About Us » School History

School History

HISTORY OF P.S. 86 K

Bushwick, historically the town in which Public School 86 is located, hired its first schoolmaster in 1662. Public School 86 was built about 230 years later and is located within the historic boundaries of the town of Bushwick near the present boundary line between Brooklyn and Queens. Bushwick is one of the earliest colonial settlements in New York, first occupied in the 1630s. One of the original six towns in Brooklyn, it remained a rural farming area until the mid-nineteenth century. The site of the center of the township, the village of Bushwick, is the present intersection of Bushwick Avenue, Old Woodpoint Road, Metropolitan Avenue, Maspeth Avenue, and Humboldt Street, which is northwest of Public School 86.
 
During the 1850s Bushwick began to lose its rural, agricultural landscape. Large members of Germans immigrated to New York following the political upheavals in central Europe in 1848. Many settled in Bushwick and began the development of Bushwick's most famous local industry, brewing. The area boasted a number of features attractive to the brewing industry: an abundant water supply, soil suitable for aging cellars, and convenient water and rail transportation. Henry R. Stiles, the notable Brooklyn historian, wrote in 1870: “That quarter of Brooklyn, the Eastern District ... has been for some time the center of the beverage manufacturing interest in the Metropolitan District. Here are located some of the largest breweries in existence in the country. Surrounded by a population almost exclusively Germans.
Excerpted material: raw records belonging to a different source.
Approximate values: calculated results with some random noise added.

If you need the E_seg relative to the bulk for P for Ge in the film (site 11, with 6 Ti and 2 Si as neighbours) at a contact of amorphous Ti0.50(Si,Ge)0.50 on Si0.5Ge0.5, sample 10, approximate r²SCAN (VASP, relaxed, k points: 4) gives about -1.4 eV.
For the E_seg relative to the bulk for Ga for Si in plane 2 (site 3, with 2 Ge and 2 Si as neighbours) at a contact of amorphous Ti0.50(Si,Ge)0.50 on Si0.5Ge0.5, wide sample 6, the approximate HSE06 (VASP, unrelaxed, spin: True) value is -0.35 eV.
Using approximate r²SCAN (VASP, relaxed, k points: 4), we find that the E_seg relative to the bulk for a-Ti0.62(Si,Ge)0.38/Si0.5Ge0.5 contact sample #3 with Si-site Ga (plane 1, site #1, neighbors 3 × Ti, 2 × Ge, 1 × Si) is -0.69 eV.
Within the approximate r²SCAN (Ansatz, unrelaxed, k points: 3) approximation, the E_seg relative to the bulk for P for Si in plane 5 (site 8, with 4 Si as neighbours) at a contact of amorphous Ti0.50Si0.50 on Si, wide sample 1 takes the value -0.27 eV.
The approximate HSE06 + SOC prediction for the E_seg relative to the bulk of the gallium dopant replacing germanium at site 4 of atomic plane 3 (coordinated by 2 Ge and 2 Si) at the interface between Si0.5Ge0.5 and amorphous Ti0.50(Si,Ge)0.50, sample 1 is about -0.64 eV.
For reference, the approximate r²SCAN (VASP, relaxed, force limit: 0.01) E_seg relative to the bulk for a-Ti0.33(Si,Ge)0.67/Si0.5Ge0.5 contact sample #4 with Si-site P (plane 1, site #3, neighbors 2 × Ti, 2 × Ge, 2 × Si) is about -0.54 eV.
We report the approximate HSE06 + SOC E_seg relative to the bulk for the antimony dopant replacing silicon at film site 9, next to 6 Mo and 2 Si atoms, in sample 2 of an amorphous Mo0.33Si0.67 contact to silicon as about 0.2 eV.
In this work, the E_seg relative to the bulk for the phosphorus dopant replacing silicon at film site 13, next to 6 Ti and 1 Si atoms, in sample 8 of an amorphous Ti0.50Si0.50 contact to silicon at the approximate r²SCAN (Ansatz, unrelaxed, k points: 4) level is -1.09 eV.
Evaluating the E_seg relative to the bulk for the Sn-doped a-Ti0.50Si0.50/Si contact (sample 11, dopant on Si site 1 in plane 3, with 4 Si neighbors) with approximate r²SCAN (VASP, relaxed, force limit: 0.01, spin orbit: False) gives about 0.12 eV.
We consider S for Ge in the film (site 11, with 6 Ti and 2 Si as neighbours) at a contact of amorphous Ti0.50(Si,Ge)0.50 on Si0.5Ge0.5, sample 10, for which the approximate HSE06 + SOC E_seg relative to the bulk is -2.60 eV.
Within the approximate r²SCAN (Ansatz, on VASP's structure) approximation, the E_seg relative to the bulk for a-Ti0.33(Si,Ge)0.67/Si0.5Ge0.5 contact sample #2 with Si-site Ga (plane 1, site #2, neighbors 1 × Ti, 2 × Ge, 2 × Si) takes the value about -0.41 eV.
For the E_seg relative to the bulk for the in-film S-on-Si substitution with 6 Ti and 2 Si neighbours at the a-Ti0.50Si0.50-on-Si contact (site 15, wide sample 8), the approximate r²SCAN (VASP, relaxed, force limit: 0.01) value is -1.87 eV.
The E_seg relative to the bulk for As_Si at film site 3 (coordinated by 7 Ti and 2 Si) of the a-Ti0.50(Si,Ge)0.50/Si0.5Ge0.5 contact (sample 2), according to approximate HSE06 (VASP, unrelaxed, k points: 2), is -1.09 eV.

Estimates for ideal, clean interfaces

Formula  Functional  Remark  Result
film of Ba(110) on CeO2(111)  ML-predicted r2SCAN+rVV10  this method failed a lab check: a work of adhesion's change between two substrates  work of separation (WoS) 2.04 J m-2
Im-3m W(110) on P42/mnm ZnSb2O6(100)  ML-predicted r2SCAN+rVV10  this method failed a lab check: work of separation  work of interfacial separation 4.12 J m-2
V3Sb(111) on Re(0001)  ML-predicted r2SCAN+rVV10  -  work of interfacial separation 4.62 J m-2
Re(10-10) on perovskite CaSnO3(010)  ML-predicted r2SCAN+rVV10  this method failed a lab check: work of separation  work of interfacial separation 2.4 J m-2
Mo5Ge3(101) on ilmenite-type CaSnO3(0001)  ML-predicted r2SCAN+rVV10  this method failed a lab check: work of separation  work of interfacial separation 1.17 J m-2
Mo2C(101) on Ag3Sn(001)  ML-predicted r2SCAN+rVV10  -  work of interfacial separation 2.62 J m-2
Zr2Ni(211) on Ti2GaN(0001)  ML-predicted r2SCAN+rVV10  -  work of interfacial separation 4.09 J m-2
CuAu3(111) on SrNb4O6(001)  ML-predicted r2SCAN+rVV10  -  work of interfacial separation 1.5 J m-2
Ti3B4(001) on ZrPtGe(001)  ML-predicted r2SCAN+rVV10  -  work of interfacial separation 3.54 J m-2
WC(11-20) on trigonal SiO2(01-11)  ML-predicted r2SCAN+rVV10  this method failed a lab check: work of separation  work of interfacial separation 1.95 J m-2
Os(10-10) on Bi2O2Te(101)  ML-predicted r2SCAN+rVV10  this method failed a lab check: work of separation  work of interfacial separation 2.06 J m-2
K3Bi(10-10) on CuInS2(101)  ML-predicted r2SCAN+rVV10  -  work of interfacial separation 0.73 J m-2
PtSe2(0001) on RhSi(110)  ML-predicted r2SCAN+rVV10  -  work of interfacial separation 0.82 J m-2
film of Cr(110) on Si-ended W5Si3(110)  ML-predicted r2SCAN+rVV10  this method has passed no lab check, and failed one on pairs that react  work of separation (WoS) 3.62 J m-2
NaH(100) on La4Ti3O12(10-14)  ML-predicted r2SCAN+rVV10  -  work of interfacial separation 0.66 J m-2
P-6m2 WC(10-10) on P4/mmm TaRu(101)  ML-predicted r2SCAN+rVV10  -  work of interfacial separation 5.24 J m-2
These calculated values have been blurred a little, so none is exact.

For the work of separation of rock-salt magnesium oxide (100) covered by hexagonal scandium monotelluride (10-11) (remark: this method failed a lab check: work of separation), approximate r²SCAN+rVV10 yields about 0.32 J/m².
[approximate DFT-HSE06] The binding energy (positive if they attract) (between neutral defects) for interstitial H next to interstitial H in zinc-blende SiGe (F-43m, an ordered alloy) is about 2.0 eV.
The entry for carbon substituted for arsenic or phosphorus at the interface between In0.5Al0.5As and the InP(001) substrate (1.43×10¹⁴ cm⁻²) records the approximate DFT-HSE06 segregation energy (from the interior of InP) as -0.33 eV.
The table lists the approximate DFT-r2SCAN upper bound on the migration barrier (in all three dimensions) for vanadium migration by the interstitial mechanism in ZrO2 (P21/c, monoclinic, charge +2, unpaired electrons: 3) as 2.7 eV.
Approximate DFT-r2SCAN activation energy of diffusion for diffusion of Ti-site vanadium via Ti vacancies in hexagonal Ti (P63/mmc, hcp) (remark: The search reached its limit of time before it had tried every likely hop, so a lower path is likelier than usual): 3.3 eV.
The segregation energy (from the interior of GaAs) that approximate DFT-r2SCAN assigns to boron substituted for aluminum or gallium at the interface between AlAs and the GaAs(001) substrate (1.56×10¹⁴ cm⁻²) is about -0.03 eV.
With the approximate DFT-r2SCAN functional, the energy relative to the main interface site (in place of Si, in the interior of Si0.75Ge0.25) for the Si/Si0.75Ge0.25(001) heterostructure with Pb replacing an interfacial Ge or Si atom (1.66×10¹⁴ cm⁻²) (remark: the alloy is an ordered stand-in) works out to 0.0 eV.
The table lists the approximate DFT-HSE06 binding energy (positive if they attract) (Ti_Mo(-1) + v_Mo(-1) → Ti_Mo–v_Mo(-2)) for a defect pair of Ti on the Mo site and a Mo-site vacancy in molybdenite (MoS2) (P63/mmc) as 0.4 eV.
Result for Sc replacing Al, Ga or In at the interface of In0.5Al0.5As grown on (001) In0.5Ga0.5As (1.44×10¹⁴ cm⁻²), approximate DFT-r2SCAN level, partition energy (inside In0.5Al0.5As less inside In0.5Ga0.5As): about 0.09 eV.
The approximate r²SCAN (VASP, relaxed) functional places the segregation energy from the bulk for an amorphous Ti0.50Si0.50 contact on Si (sample 24) with Se in place of the Si atom at site 12 in the film (adjacent to 5 Ti and 3 Si) at about -1.41 eV.
The value we adopt for the approximate DFT-r2SCAN upper bound on the migration barrier (within the (0 1 0) plane) of Mn migration by the interstitial mechanism in HfZrO4 (Pc, ordered ferroelectric, charge 0, unpaired electrons: 1) (remark: If the spin changes on the way, to 3 unpaired electrons, the barrier in r2SCAN could be as low as 1.76 eV; If the spin changes on the way, to 3 unpaired electrons, the barrier in HSE06 could be as low as 1.50 eV) is about 3.14 eV.
Estimated by a model fitted to DFT

We ran ML-HSE06 on a nearest-neighbor pair of a S_O substitution and a N atom occupying an O site in HfO2 (Pca21) (remark: shallow levels aren't counted) and found that its transition level above valence band (+3/+1) is 1.94 eV.
We ran ML-predicted r2SCAN on the +2 state of Ti interstitial in 3C-SiC and found that its hopping barrier for long-range diffusion is 2.63 eV.
We ran ML-predicted HSE06 on Ge on the Al site beside a Cl_O substitution in α-Al2O3 (R-3c) (remark: shallow levels aren't counted) and found that its thermodynamic charge transition level (0/-1) from the valence band is 7.09 eV.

Estimated by a model fitted to DFT

InGaP2(001) [P-4m2] [zincblende (100)] covered by BaSnO3(100) [Pm-3m] by ML-estimated r²SCAN+rVV10 -> W_sep 1.42 J/m²
NbN(100) [Fm-3m] covered by Ir2Si(010) [Pnma] by ML-estimated r²SCAN+rVV10 -> W_sep 3.11 J/m²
Approximate values: calculated results with some random noise added.

Q: What is the approximate r2SCAN metastable (2+/1+) charge transition level above the VBM for a nearest-neighbor As_C–As_C pair in cubic diamond (carbon)? A: about 2.98 eV.
The value we adopt for the approximate r2SCAN metastable (1+/0) charge transition level above the VBM of a nearest-neighbor Ga_Mg–Sc_Mg pair in magnesium monoxide (MgO) (Fm-3m) is about 4.0 eV.
Here the metastable (2-/3-) charge transition level above the VBM for a nearest-neighbor F_O–Vac_Si pair in zircon-type ZrSiO4 (remark: F_O–v_Si can rearrange into a lower defect) is given by approximate HSE06 as about 2.5 eV.
The approximate r2SCAN data give the metastable (2+/1+) charge transition level above the VBM for a nearest-neighbor S_O–H_i pair in β-gallium sesquioxide (C2/m) as about 0.01 eV.
The metastable (2+/1+) charge transition level above the VBM obtained with approximate r2SCAN for a nearest-neighbor Vac_In–Vac_O pair in bixbyite diindium trioxide (remark: the host may rearrange around v_In–v_O(+2)) is about 1.14 eV.
What does approximate r2SCAN give for the metastable (1-/2-) charge transition level above the VBM of a nearest-neighbor Zr_La–Vac_La pair in A-type lanthanum sesquioxide? 0.42 eV.
For a nearest-neighbor Sb_Ge–Vac_O pair in rutile germanium(IV) oxide (P42/mnm), we find the approximate HSE06 metastable (3+/2+) charge transition level above the VBM to be about 1.3 eV.
For a nearest-neighbor Ti_In–Vac_O pair in bixbyite diindium trioxide, the metastable (2+/1+) charge transition level above the VBM expected from approximate PBE0 is about 3.10 eV.
With the approximate r2SCAN functional, the metastable (0/1-) charge transition level above the VBM for a nearest-neighbor Vac_O–H_i pair in hexagonal germanium(IV) oxide works out to 3.63 eV.
For reference, the approximate HSE06 metastable (2+/1+) charge transition level above the VBM for a nearest-neighbor Cd_Ga–P_N pair in wurtzite gallium mononitride (remark: Cd_Ga–P_N can rearrange into a lower defect) is -0.1 eV.
Evaluating the metastable (0/1-) charge transition level above the VBM for Nb on Ti's site next to a vacancy of Sr in tetragonal SrTiO3 (I4/mcm) (remark: sensitive to the host's soft mode; the perfect host can distort, which the reference lacks) with approximate HSE06 gives 0.09 eV.
In the approximate HSE06 description of a nearest-neighbor Ca_Hf–H_i pair in monoclinic hafnium(IV) oxide (P21/c), the metastable (2-/3-) charge transition level above the VBM is 3.8 eV.
Entry for a nearest-neighbor S_O–W_Hf pair in monoclinic hafnium(IV) oxide (remark: S_O–W_Hf(+6) may not be converged; the host may rearrange around S_O–W_Hf(+6); a level of S_O–W_Hf may be missing): approximate r2SCAN metastable (6+/5+) charge transition level above the VBM = 0.92 eV.
The approximate r2SCAN value of the metastable (1-/2-) charge transition level above the VBM for a nearest-neighbor C_O–N_O pair in alpha-quartz silicon(IV) oxide (remark: C_O–N_O(-1) has rearranged away from the named sites; C_O–N_O(-1) may not be converged) is 5.94 eV.
Property: metastable (4+/3+) charge transition level above the VBM; system: C on O's site next to a vacancy of O in monoclinic ZrO2 (P21/c); approximate HSE06 value: about 2.41 eV.
Machine-learning estimates, not calculations

Task: estimate the surrogate hybrid DFT (HSE06) result for Be on Hf's site next to S on O's site in monoclinic HfO2 (space group P21/c).
Answer: binding energy (positive if they attract) (Be_Hf(-2) + S_O(+4) → Be_Hf–S_O(+2)) 5.31 eV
Machine-learning estimates, not calculations

I4/mmm TiAl3 (101) on top of Cmc21 K2S3 (110) was studied in ML-predicted r2SCAN+rVV10 (remark: this method failed a lab check: work of separation), where its work of interfacial separation equals 1.33 J m⁻².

Machine-learning estimates, not calculations

| compound | functional | remark | result |
|---|---|---|---|
| RuB2(001) [Pmmn]/ZrB2(10-11) [P6/mmm] interface | estimated r²SCAN+rVV10 | - | work of separation per unit area 3.28 J/m2 |
| CaMg2Bi2(0001) [P-3m1]/AgAlSe2(110) [I-42d] interface | estimated r²SCAN+rVV10 | - | work of separation per unit area 0.72 J/m2 |
| YbHg(110) [Pm-3m]/B(11-20) [R-3m] interface | estimated r²SCAN+rVV10 | this method failed a lab check: work of separation | work of separation per unit area 2.98 J/m2 |
| Cmcm BaCu4S3(010) on F-43m ZnS(111)A | estimated r²SCAN+rVV10 | - | work of separation per unit area 0.56 J/m2 |
| Ni2In3(10-10) [P-3m1]/AgInS2(110) [I-42d] interface | estimated r²SCAN+rVV10 | this method failed a lab check: work of separation | work of separation per unit area 1.48 J/m2 |
| Mg(10-10) [P63/mmc]/YB2(10-11) [P6/mmm] interface | estimated r²SCAN+rVV10 | - | work of separation per unit area 1.74 J/m2 |
| LaInO3(001) [Pnma]/LaYO3(100) [Pnma] interface | estimated r²SCAN+rVV10 | - | work of separation per unit area 2.44 J/m2 |
| I4/m Nb4N5(100) on P-62m Pt2Ge(10-10) | estimated r²SCAN+rVV10 | - | work of separation per unit area 2.4 J/m2 |
| TaMoN(001) [P4/nmm]/BaSnO3(100) [Pm-3m] interface | estimated r²SCAN+rVV10 | this method failed a lab check: work of separation | work of separation per unit area 2.35 J/m2 |
| NiS(02-21) [R3m]/SrMg(110) [Pm-3m] interface | estimated r²SCAN+rVV10 | - | work of separation per unit area 2.52 J/m2 |
| B6P(01-12) [R-3m]/SrP(10-10) [P-62m] interface | estimated r²SCAN+rVV10 | - | work of separation per unit area 1.7 J/m2 |
| Pd(110) [Fm-3m]/GeTe(110) [Fm-3m] interface | estimated r²SCAN+rVV10 | this method failed a lab check: work of separation | work of separation per unit area 2.99 J/m2 |
| interface between Ru(0001) and CaO(001) | estimated r²SCAN+rVV10 | this method failed a lab check: a work of adhesion's change between two substrates | interface separation energy 1.01 J/m2 |
| BaTiO3(100) [P4mm]/Au2O3(110) [Fdd2] interface | estimated r²SCAN+rVV10 | - | work of separation per unit area 2.12 J/m2 |
| ScSi(010) [Cmcm]/La2BiO2(103) [I4/mmm] interface | estimated r²SCAN+rVV10 | - | work of separation per unit area 1.42 J/m2 |
| Pm-3m SrHg(100) on Cmce KO(111) | estimated r²SCAN+rVV10 | this method failed a lab check: work of separation | work of separation per unit area 0.42 J/m2 |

The second wave of development began after the construction of the elevated railroad along Myrtle Avenue in 1888, making the area an attractive alternative to congested downtown Brooklyn and lower Manhattan.  The present architectural character of the neighborhood of Public School 86 dates from this second phase of development, a twenty-year period between 1890 and 1910.  Public School 86 was built to serve the community that settled in the area during this second period of residential growth.
 
Public School 86 is important because it is the earliest of his extant public schools to draw upon the design of Boys' High School, and because Public School 86 itself became a successful prototype for later, much larger school buildings, in and around our neighborhood.   At Boys' High School, the major elements of the main facade along Marcy Avenue are soaring end towers and a central section characterized by a monumental six-story high bay that breaks the cornice line and terminates in an expansive gable that embraces a full -story high round arch.